The plant will use modern treatment technology to treat affected groundwater to remove substances of concern and meet all regulatory requirements. There are no human health concerns as the groundwater to be treated is not a source of drinking water. In addition, studies conducted to date have found that the fish populations in the river are not affected by the groundwater and the water quality of the river meets drinking water standards.
“The Groundwater Treatment Plant demonstrates our commitment to addressing effects of our historical operations and aligns with our ongoing focus to ensure the environment is protected,” said Thompson Hickey, general manager, Teck Trail Operations.

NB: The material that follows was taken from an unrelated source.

which by itself changed their energies by up to 0.06 eV, except that a state with a trapped or a widely spread carrier kept one, and takes that change from a state without it. DD-RSH-CAM wasn't run in that cell, and its energies at those charges are given the same changes. Any other charge takes the change of the nearest one that was repeated.", "As the Fermi level rises through the gap, the defect's charge goes from 0 to −1. (0/−1) lies 0.05 eV above the valence-band top and 1.25 eV below the conduction-band bottom. No positive state was found to be stable in the gap (though the crossing (+1/0) lies only 0.12 eV inside the valence band).", "Counting from the valence-band top, the study from r²SCAN+rVV10's energies, in HSE06's gap of 1.4 eV, has (0/−1) shallow, about 0.044 eV from the valence-band top by a hydrogen-like model.", "At a charge of −1, it has 4 Ge at 2.42 to 2.57 Å, where Se had 3 Ge at 2.56 Å, and one Ge atom has moved 0.9 Å towards the defect's site. At a charge of 0, with one unpaired electron, it has 3 Ge at 2.39 to 2.43 Å, where Se had 3 Ge at 2.56 Å.", "At a charge of +1 it can rearrange, but the best such structure that was found misses being stable by 0.12 eV where it comes nearest: it has 1 Se at 2.32 Å and 3 Ge at 2.45 to 2.51 Å, where Se had 3 Ge at 2.56 Å, and lies 0.8 Å off the site, and one Ge atom has moved 0.8 Å off its site.", "The defect's own relaxation in DD-RSH-CAM gained 0.03 eV at +1, 0.02 eV at 0 and 0.01 eV at −1. At a charge of 0 a carrier has a wide orbital, which in so small a cell gains up to 0.14 eV too much by exchange with itself, so it may be bound that much less.", "These further numbers aren't settled. Another state at a charge of 0 isn't counted, since some of the charge is in a band. If it is counted, then by DD-RSH-CAM's own states, at +1, 0 and −1, (0/−1) lies 0.05 eV above the valence-band top. The energy of so spread a hole depends on the cell. At its one k-point, the perfect crystal's highest filled level lies 0.19 eV below the valence-band top, and the hole gains up to 0.14 eV by exchange with itself."]}, "run_times": ["HSE06 single point, with a search for lower states, in our DFT code (48 atoms): 141 s on 8 vCPUs (AMD EPYC).", "HSE06 relaxation, with a search for lower states, in our DFT code, 5 runs (48 atoms): 84 to 453 s each on 8 vCPUs (AMD EPYC, Intel Xeon).", "HSE06 band edges of the host in our DFT code (8 atoms): 8 s on 16 vCPUs (AMD EPYC).", "DD-RSH-CAM single point, with a search for lower states, in our DFT code (48 atoms): 209 s on 8 vCPUs (AMD EPYC).", "DD-RSH-CAM relaxation, with a search for lower states, in our DFT code, 5 runs (48 atoms): 121 to 1,382 s each on 8 vCPUs (AMD EPYC, Intel Xeon).", "DD-RSH-CAM band edges of the host in our DFT code (8 atoms): 10 s on 16 vCPUs (AMD EPYC).", "HSE06 single point of a reference in our DFT code, 2 runs (3 to 4 atoms): 9 to 17 s each on 8 vCPUs (AMD EPYC).", "r²SCAN+rVV10 single point, with a search for lower states, in our DFT code, 2 runs (48 atoms): 36 to 149 s each on 8 vCPUs (AMD EPYC, Intel Xeon).", "r²SCAN+rVV10 single point of a reference in our DFT code, 2 runs (3 to 4 atoms): 3 to 10 s each on 8 vCPUs (AMD EPYC, Intel Xeon)."]}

Affected groundwater is located directly beneath Trail Operations, under the Columbia River and under part of East Trail. Substances, such as variable concentrations of ammonia, sulphate and some metals, are believed to have originated from historical operations and storage of materials prior to the 1980’s.
“There are no human health concerns as the groundwater is not a source of drinking water,” said Adair. “And it would not be encountered by everyday activities at any affected residential properties as it is at least five meters below the ground and, in many cases, deeper.”
Studies conducted to date have found that the fish populations in the river are not affected by the groundwater and the water quality of the river meets drinking water standards.
Construction of the treatment plant began in March 2015, and has taken approximately 174,000 hours to complete, which is the equivalent of 85 jobs over the duration of the project.